The city did have a hybrid system in place when Rescue Hose 5 was in operation to provide on-scene air-tank support to firefighters. That department closed at the end of 2008 after the city cut its funding from the 2009 budget.

Jackson said he has spoken with officials in Canandaigua, Geneva and Port Jefferson, communities that have successfully incorporated volunteers into their departments. 

As for using volunteers to supplement paid firefighters, McManus said that, statewide, only about 10 departments do so. The reason more don’t, he said, is simply a matter of response time.

“Paid guys in the station can get into their (self-contained breathing apparatus) gear, get on the truck and get there in three or four minutes, and that is critical because the size of a fire doubles every minute,” he said.

“With a volunteer, he may be cleaning his gutters when the call comes, and he has to get down off the ladder, get in his car and drive to the station. It’s not as fast.”


Kasprzak took umbrage over that.

“It’s an insult to every volunteer from Long Island to the North Country that the president of the Firefighters Association doesn’t have (appreciation for) every single volunteer around the state,” the mayor said.

“Volunteer companies seem to work fine in most communities around here and elsewhere in the state.”

Jackson, who said he researched the issue, said that if there were a hybrid department, paid firefighters would be able to provide the same response time. Volunteers could assist those efforts as they arrive.

“Logic would dictate with a hybrid department there could be an immediate response augmented by volunteers,” he said.

Feazelle said that as long as there is no move to eliminate paid positions, city firefighters are willing to work alongside volunteers.


But implementing a hybrid department with volunteers could have a slight impact on residential and commercial insurance rates.

Alan Booth of the Booth Insurance Agency in Plattsburgh said municipalities are given ratings from 1 to 10 based on what kind of fire service is in place — and those ratings help determine the cost of insurance premiums.

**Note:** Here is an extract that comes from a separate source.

An O atom (bonded to 1 In, 1 Ga and 1 Zn; 2.94 Å from the defect) at an O vacancy holding one H (charge +1; as H on metal; the missing O was bonded to 1 In, 1 Ga and 1 Zn; nearest metals Zn at 1.9 Å, In at 2.2 Å, Zn at 2.7 Å, Ga at 2.9 Å and In at 3.2 Å) in low-density amorphous InGaZnO4 (5.24 g/cm³) was studied in DFT-r2SCAN (remark: not checked against measurements; a learned potential made the glass; without the cell's charged background, about 0.2 eV higher per unit of positive charge; with the core hole its sign may differ), where its initial-state contribution to the O 1s binding energy shift from the average over O atoms in the defect-free film equals 0.32 eV and its initial-state O 1s core-level binding energy shift relative to the same atom in the defect-free structure equals 0.02 eV. Within DFT-r2SCAN, an O atom (bonded to 1 In and 3 Zn; 3.79 Å from the defect) at an O vacancy holding one H (charge +1; as H on metal; the missing O was bonded to 2 In and 1 Ga; nearest metals In at 2.0 Å, In at 2.4 Å, Ga at 2.4 Å, Ga at 3.2 Å and Zn at 3.5 Å) in amorphous indium gallium zinc oxide with an atomic ratio of In:Ga:Zn = 3:1:2 (remark: not checked against measurements; a learned potential made the glass; without the cell's charged background, about 0.2 eV higher per unit of positive charge; with the core hole its sign may differ) is found to have an initial-state contribution to the O 1s binding energy shift from the average over O atoms in the defect-free film of 0.12 eV and an initial-state O 1s core-level binding energy shift relative to the same atom in the defect-free structure of 0.14 eV. An O atom (bonded to 2 In and 1 Ga; 2.79 Å from the defect) at an O vacancy (charge 0; the missing O was bonded to 1 In and 3 Zn; nearest metals Zn at 1.5 Å, Zn at 1.6 Å, In at 2.0 Å, Zn at 3.1 Å and Ga at 3.6 Å) in amorphous indium gallium zinc oxide with an atomic ratio of In:Ga:Zn = 2:1:2 was studied in DFT-r2SCAN (remark: not checked against measurements; a learned potential made the glass; with the core hole its sign may differ), where its initial-state contribution to the O 1s binding energy shift from the average over O atoms in the defect-free film equals -0.05 eV and its initial-state O 1s core-level binding energy shift relative to the same atom in the defect-free structure equals -0.17 eV. An O atom (bonded to 1 Ga and 2 Zn; 2.63 Å from the defect) at interstitial H (charge -1; as H on metal; nearest metals Zn at 1.7 Å, Zn at 1.7 Å, Ga at 2.8 Å, Ga at 3.0 Å and Ga at 3.4 Å) in amorphous indium gallium zinc oxide with an atomic ratio of In:Ga:Zn = 1:3:2 was studied in DFT-r2SCAN (remark: not checked against measurements; a learned potential made the glass; usually not the lowest form at this charge; without the cell's charged background, about 0.2 eV higher per unit of positive charge; with the core hole its sign may differ), where its initial-state contribution to the O 1s binding energy shift from the average over O atoms in the defect-free film equals -0.30 eV and its initial-state O 1s core-level binding energy shift relative to the same atom in the defect-free structure equals -0.07 eV.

The city, with a full-time, paid department and strategically placed fire hydrants, rates a 3.

The Town of Plattsburgh, with volunteers and fire hydrants, comes in lower, at a 5.

A more rural area, with no hydrants but within 5 miles of a firehouse, rates a 9.

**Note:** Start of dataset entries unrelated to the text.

r2SCAN predicts that interstitial H in amorphous InGaZnO4 (cooled at 270 K/ps) (charge -1, with H bonded to In at 1.90 Å, In at 1.93 Å, and 2.42 Å from the nearest O) (remark: a learned potential made the glass; this method's wavenumbers just missed their lab check) has a highest harmonic vibrational frequency of H of 1384 cm^-1 and a Bader net charge on hydrogen of -0.42 e.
Computed values

crystal & symmetry & system & expt. & theory & remark & result \\
\hline
trigonal potassium manganese bismuth chloride (KMnBiCl$_{6}$) & P312 & ferromagnetically ordered & - & LAK & - & magnetic moment 0.56 μB per atom \\
δ-NbNi$_{3}$ & - & - & - & PBEsol+DMFT & - & largest lasting moment of a d shell in the paramagnet 0.090 μB; largest instantaneous moment of a d shell 1.748 μB; mass enhancement of the quasiparticles 1.331 \\
monoclinic SbSeCl & Pm & - & - & SG4 & - & calculated band gap 0.63 eV \\
cubic Ta-Cu compound TaCu$_{2}$ & Fd$\bar{3}$m & - & - & WC & - & density of states within about 0.2 eV of the Fermi level 1.764 states/eV per atom \\
rhombohedral graphite (carbon) & - & - & volume 8.74 Å³/atom (diffraction) & GFN1-xTB (tight binding) & - & volume 8.6 Å³ per atom \\
cubic indium monosulfide (InS) & Fm$\bar{3}$m & at 1.5 gigapascals & - & SG4 & - & bulk modulus 76 GPa \\
tetragonal beryllium manganese sulfide (BeMnS$_{2}$) & I$\bar{4}$2d & at 4.5 gigapascals & - & PBEsol+DMFT & - & largest lasting moment of a d shell in the paramagnet 4.733 μB; largest instantaneous moment of a d shell 4.761 μB \\
monoclinic tantalum nickel silicide (TaNi$_{3}$Si$_{2}$) & C2/m & - & - & r2SCAN & - & volume 12.3 Å³ per atom \\
rhombohedral Zr-Ti-V-Pt compound ZrTiV$_{3}$Pt & R3m & - & - & PBEsol & - & formation energy -0.40 eV per atom \\
ZnSnP14 & Pnma & -1.5% uniaxial strain along [010] & - & PBEsol & without LO-TO splitting & highest zone-center phonon 477 cm⁻¹ \\
tetragonal La-Pd-Al compound LaPd$_{2}$Al$_{2}$ & P4/nmm & - & - & r2SCAN & - & volume 19.7 Å³ per atom \\
cubic lead zinc sulfide (Pb$_{3}$ZnS$_{4}$) & P$\bar{4}$3m & - & - & MACE-MPA-0 (machine-learned potential) & - & formation energy -0.43 eV per atom \\
chalcopyrite magnesium silicon phosphide & I$\bar{4}$2d & uniaxially strained by -0.5% along [100] & unstrained MgSiP2 (chalcopyrite, I-42d): band gap 2.34 eV (UV-vis-NIR transmittance) & DD-PBE0 & - & calculated band gap 1.94 eV \\
Co5RhPt2 & P3m1 & - & - & MACE-MPA-0 (machine-learned potential) & - & bulk modulus 219 GPa \\
tetragonal rubidium lithium zinc sulfide (RbLiZnS$_{2}$) & I$\bar{4}$m2 & - & - & PET-MAD-S 1.6 (machine-learned potential) & - & shear modulus (Hill average) 20.54 GPa; Young's modulus (Hill average) 50.64 GPa; elastic constant C11 81.25 GPa; elastic constant C12 4.84 GPa; elastic constant C13 15.27 GPa; elastic constant C33 53.26 GPa \\
tetragonal Mn-Fe-Pt-Co compound MnFe$_{2}$Pt$_{2}$Co$_{5}$ & P4/mmm & - & - & PBEsol & - & volume 11.7 Å³ per atom \\
monoclinic C$_{2}$F$_{3}$N & P2$_{1}$/c & at 1.5 gigapascals & - & rVV10 & doubtful & hole mass (harmonic mean over directions) 4.870 m_e \\
orthorhombic LaSeBr & Pnma & - & - & MACE-MPA-0 (machine-learned potential) & - & bulk modulus 39 GPa \\
monoclinic cesium rubidium rhodium oxide (Cs$_{3}$RbRhO$_{4}$) & Cm & - & - & mBEEF & - & magnetic moment 0.33 μB per atom \\
trigonal In$_{5}$AlP$_{4}$Sb$_{2}$ & P3m1 & - & - & r2SCAN+SOC & - & formation energy -0.30 eV per atom \\
orthorhombic Au-Pt compound Au$_{6}$Pt$_{5}$ & Immm & - & - & r2SCAN & - & volume 17.3 Å³ per atom \\
monoclinic Ti$_{2}$WCo$_{3}$AlGe$_{2}$ & Pm & - & - & HSE06 & - & magnetic moment 0.32 μB per atom \\
cubic W-Re-Al compound WRe$_{4}$Al & F$\bar{4}$3m & - & - & HSE06 & - & volume 15.6 Å³ per atom \\
C5H13Cl3N2Zn & P21 & at 8 GPa & - & DD-PBE0 & - & calculated smallest direct gap 8.653 eV \\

Areas with no hydrants and no fire station within 5 miles is given the lowest rating, a 10, but there are very few of those, Booth said.

Dan Corbin of the Professional Insurance Agents Association, near Albany, said insurance rates are based on a complex formula involving the amount of payroll for a paid fire department, the population of the municipality and how many volunteers versus paid staff it has.

Should the city include a volunteer component, he said, insurance rates may go up slightly for the municipality and for home and business owners.

“It depends on a lot of factors,” Corbin said.

“But even if you change protection classes (rating), it still might not go up at all.”